◆ Assignment ◆
Set out exactly every line of the entries below, starting at the line that holds "[SOGGA11] orthorhombic Hg2SeTe" and stopping after the line that holds "[HSE06 hybrid DFT] rhombohedral".

═══

Au4 Ba3 Sn2 Sr1 (C2); DFT-LDA (remark: doubtful: it includes the strain energy of another functional's geometry); energy of mixing from Ba2Au2Sn and Sr2Au2Sn in the Immm structure: 6.705 meV/atom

Simulation summary

[revTPSS] rhombohedral Sr2SbI (R-3m): CBM effective mass = 0.38 mₑ
[r2SCAN meta-GGA] tetragonal GaAl4As2Bi3 (I-4m2): ρ = 5.635 g/cm3, average nearest-neighbor distance = 2.617 Å, a-axis length = 4.309 Å, cell length c = 30.29 Å, mean distance between the bismuth site and the 4 closest atoms = 2.708 Å
[DFT-LDA] orthorhombic CsLaCdTe3 (Cmcm) (remark: doubtful: it includes the strain energy of another functional's geometry): ΔEf = -1.10 eV/atom
[r2SCAN+D3(BJ)-ATM] rhombohedral Tl2Ga2Se3Te (R3m): cell volume per atom = 29.3 Å³ per atom
[HSE06 hybrid DFT] B2 PdIn, -1.6% uniaxial deformation along [110]: cell volume per atom = 17.4 Å³ per atom
[AM05] monoclinic Nb4InGa (C2/m): cell volume per atom = 17.9 Å³ per atom
[HSE06 hybrid DFT] HgBe3S2Te2 (P3m1): computed electronic band gap = 0.00 eV
[TM] rhombohedral Ge3C (R-3m): near-Fermi-level density of states (DOS, window half-width ≈ 0.2 eV) = 0.085 states/eV per atom
[AM05] Nb4VCrC2N4 (Cm): near-Fermi-level density of states (DOS, window half-width ≈ 0.4 eV) = 0.403 states/eV per atom
[r2SCAN meta-GGA] orthorhombic RbKPdBr4 (Pmmm), applied [001]–[100] shear of +1.12% (remark: without LO-TO splitting): maximum zone-center phonon frequency (no LO-TO splitting) = 245 cm-1
[PET-OMat-S (machine-learned potential)] Zr2NiSi2 (P4/mbm): cell volume per atom = 16.2 Å³ per atom
[r2SCAN+D3(BJ)-ATM] rhombohedral SrAg2Ga (R-3m): near-Fermi-level density of states (DOS, window half-width ≈ 0.2 eV) = 0.467 states/eV per atom, ⟨vF⟩ = 7.049 10⁵ m/s
[HISS] monoclinic SnSbAs2 (Cm): computed electronic band gap = 0.00 eV
[DFT-LDA] tetragonal CsSrCl3 (remark: doubtful: it includes the strain energy of another functional's geometry): ΔEf = -2.47 eV/atom
[r2SCAN meta-GGA] hexagonal CsCuS (P63/mmc) (remark: without LO-TO splitting): maximum zone-center phonon frequency (no LO-TO splitting) = 221 cm-1
[N12-SX] trigonal NiAuPb2 (P-3m1), biaxially strained by -1.2% in the (10-10) plane: computed electronic band gap = 0.00 eV
[r2SCAN0] tetragonal GeTe (I4/m): computed minimum direct band gap = 1.348 eV
[HSE06 hybrid DFT] tetragonal CaSiAs2 (I-42d): ΔEf = -0.66 eV/atom
[MS1] cubic WN2 (Fd-3m), biaxially strained by +3.6% in the (001) plane: computed minimum direct band gap = 0.572 eV
[PET-OMAD-S (machine-learned potential)] trigonal Cd4S3Te (P3m1): bulk modulus K = 53 GPa
[r2SCAN meta-GGA] AlBN2 (P-4m2), +0.75% biaxial strain in the (110) plane (remark: without LO-TO splitting): maximum zone-center phonon frequency (no LO-TO splitting) = 946 cm-1
[r2SCAN+D3(BJ)] La2SeF2Cl2 (R-3m): hole eff. mass (directional harmonic avg.) = 1.003 mₑ
[HISS+SOC] tetragonal Ti2Ir (I4/mmm): computed electronic band gap = 0.00 eV
[DD-r2SCANH] kesterite Cu2ZnGeS4 (I-4): computed electronic band gap = 1.87 eV; vs lab value: band gap = 2.07 eV (300 K, optical transmission)
[MACE-MPA-0 (machine-learned potential)] monoclinic NaICl2 (C2/c), biaxially strained by +2% in the (001) plane: strain energy per atom = 1.224 meV per atom, average in-plane stress (tensile positive) = 0.296 GPa
[SOGGA11] orthorhombic Hg2SeTe (Pmmn): ΔEf = -0.14 eV/atom
[r2SCAN meta-GGA] cubic Rb2SiH6 (Fm-3m): cell volume per atom = 14.8 Å³ per atom
[DFT-LDA] hexagonal CsRbNaP (P63mc): ΔEf = -0.31 eV/atom
[HSE06 hybrid DFT] rhombohedral KNaF2 (R-3m): computed minimum direct band gap = 5.622 eV
[HSEsol] MgScNO (P4/mmm), at 7.5 GPa: computed minimum direct band gap = 1.814 eV
[HSE06 hybrid DFT] 2H-MoTe2, applied [11-20]–[0001] shear of +2.4%: computed minimum direct band gap = 1.420 eV; vs lab value: unstrained MoTe2 (P63/mmc): smallest direct gap = 1.03 eV (room-temperature photoluminescence)
[SevenNet-l3i5 (machine-learned potential)] rock salt BaO, biaxially strained by +2.4% in the (001) plane: cell volume per atom = 22.8 Å³ per atom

═══

◆ Your solution ◆
[SOGGA11] orthorhombic Hg2SeTe (Pmmn): ΔEf = -0.14 eV/atom
[r2SCAN meta-GGA] cubic Rb2SiH6 (Fm-3m): cell volume per atom = 14.8 Å³ per atom
[DFT-LDA] hexagonal CsRbNaP (P63mc): ΔEf = -0.31 eV/atom
[HSE06 hybrid DFT] rhombohedral KNaF2 (R-3m): computed minimum direct band gap = 5.622 eV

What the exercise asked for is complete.